From a diplomat’s point of view, meeting people, understanding their perspectives, and knowing how a country functions is central to what we do.

And at the same time, we embrace technological developments like everyone else. The insights and opportunities created, for example, by social media across the Middle East in recent years have been remarkable.

These channels allow the embassy to promote the UK more directly to more people than ever before, and at the same time, the likes of Twitter and Facebook open a window onto wide-ranging debates and views in Jordanian society.

By engaging proactively in this way, diplomats can help ground in a clearer reality discussions between their countries’ leaders when they sit down to talk about issues of mutual interest and concern.

And with the ongoing tragic situation in much of the Middle East, gaining an accurate understanding of what is taking place, how this is impacting our friends here in Jordan and how we can work together is hugely important.

The challenges facing the region today are obviously profound. And it is immensely difficult to predict what might happen in the future.

Of course, we also want to figure out how best to help. 

For example, the UK has spent £220m in Jordan since the beginning of the crisis in Syria and such support can only be delivered effectively if we understand what goes on.

What we do as diplomats is also very much at odds with that other famous cliché: an ambassador is sent abroad to lie for his or her country.

In my experience, working with ambassadors, that really is not true at all. In fact, the best diplomats are those that spend more time listening to their guests than lecturing them. 

And especially those that get to know a country by engaging outside of the usual cast of diplomatic contacts.

This approach remains essential for our work and we aim not only to meet politicians and officials, but as wide a slice of Jordanian society as possible. 

As is the situation in many countries, daily newspapers and official announcements can give only limited insight into the reality of local life. Listening and learning remain the best approaches for a diplomat in a foreign country.

So as diplomats working in Jordan, can we say that we really understand what is happening both here and in the region?

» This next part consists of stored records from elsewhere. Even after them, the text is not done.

Computed values

cubic lithium chloride (100)/cubic strontium titanate (100) by r2SCAN+rVV10 with HSE06 band edges → valence band offset ΔEv (positive if lower in the substrate) -0.817 eV, conduction band offset ΔEc (positive if lower in the substrate) 3.74 eV
rhombohedral germanium telluride (11-20) deposited on rhombohedral molybdenum disulfide (0001) by r2SCAN+rVV10 → interfacial work of separation 0.301 J m⁻², minimum distance across the interface d_min 3.41 Å, potential step due to the interface dipole -0.342 eV
orthorhombic hafnium monosilicide (001) deposited on tetragonal NbIr(100) by r2SCAN+rVV10 → interfacial work of separation 4.22 J m⁻², minimum distance across the interface d_min 2.27 Å, contact potential Vc -0.701 eV
1L-copper tungsten sulfide/1L-tungsten diselenide by r2SCAN+rVV10 with HSE06 band edges (remark: this method failed a lab check: barrier for holes) → valence band offset ΔEv (positive if lower in the top layer) 1.08 eV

Crystal, Symmetry, Case, Theory, Remark, Result
orthorhombic Ni3CuSr2Sb4, "C222, #21", "Pt dopant on a Ni site (5-fold site), 1 out of 9", MS1, -, electronic density of states near the Fermi level (within about 0.4 eV) 0.459 states/eV per atom
dhcp FeH, -, -, r²SCAN+rVV10, -, electronic density of states near the Fermi level (within about 0.2 eV) 0.467 states/eV per atom; DOS spin polarization near E_F -64.27 %; maximum spin magnetic moment on a single atom 2.620 Bohr magnetons
Sn2GeSi, Pm, "(010) surface, 10.6 Å film, hydrogen-capped", r2SCAN, -, excess energy per unit surface area vs. the bulk and free H2 molecules 0.269 J/m^2
orthorhombic Au2Cs4AsSb, "Amm2, #38", "Ge dopant on a Sb site, 1 out of 4", r²SCAN+rVV10, -, calculated width of the largest electronic gap close to E_F 0.498 eV; calculated electronic gap between occupied and empty levels 0.498 eV
tetragonal ScLa4Mg3, "P4/mmm, #123", -, PET-OMat-S (machine-learned potential), without LO-TO splitting, highest-frequency Γ mode without LO–TO splitting 195 cm⁻¹
monoclinic Ni2Co5Fe3, "Cm, #8", -, MACE-MPA-0 (machine-learned potential), -, bulk modulus B_0 166 GPa
tetragonal Cd4Se3Te, "P-4m2, #115", -, DD-r²SCANH, -, calculated width of the largest electronic gap close to E_F 1.636 eV; calculated electronic gap between occupied and empty levels 1.636 eV
monoclinic Pt5B2, "C2/c, #15", -, PET-OMat-S (machine-learned potential), -, bulk modulus B_0 224 GPa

The honest reply is that we keep trying, and that we surely get to know more about the Middle East by living and working here.

And to strengthen that engagement, the academy is helping diplomats improve their language skills too.

Ultimately, we seek to use that knowledge to better inform our country’s foreign polices and activities. And also take time to challenge some of those classic stereotypes and conspiracies about Britain that swirl regularly around the Middle East.

Of course, none of this is new.

Many years ago, the British Foreign Office used to publish a guide for its diplomats that gave learned advice on something called protocol. This was an A to Z of how diplomats should behave. Its guidance included wisdom on how best to seat guests at dinner parties, whether to arrive before or after the ambassador at a reception and how wives (yes, wives, not husbands) could best play their part at the myriad social events in a diplomat’s working life.

The guide even carried a government security classification.

Thankfully the world has moved on somewhat. But meeting people and understanding another’s perspective remains at the core of what we do. 

Hopefully our new academy will help embed these ideas and skills in a new generation of British diplomats, too.

The writer is first secretary political and economic at the British embassy in Amman. He contributed this article to The Jordan Times.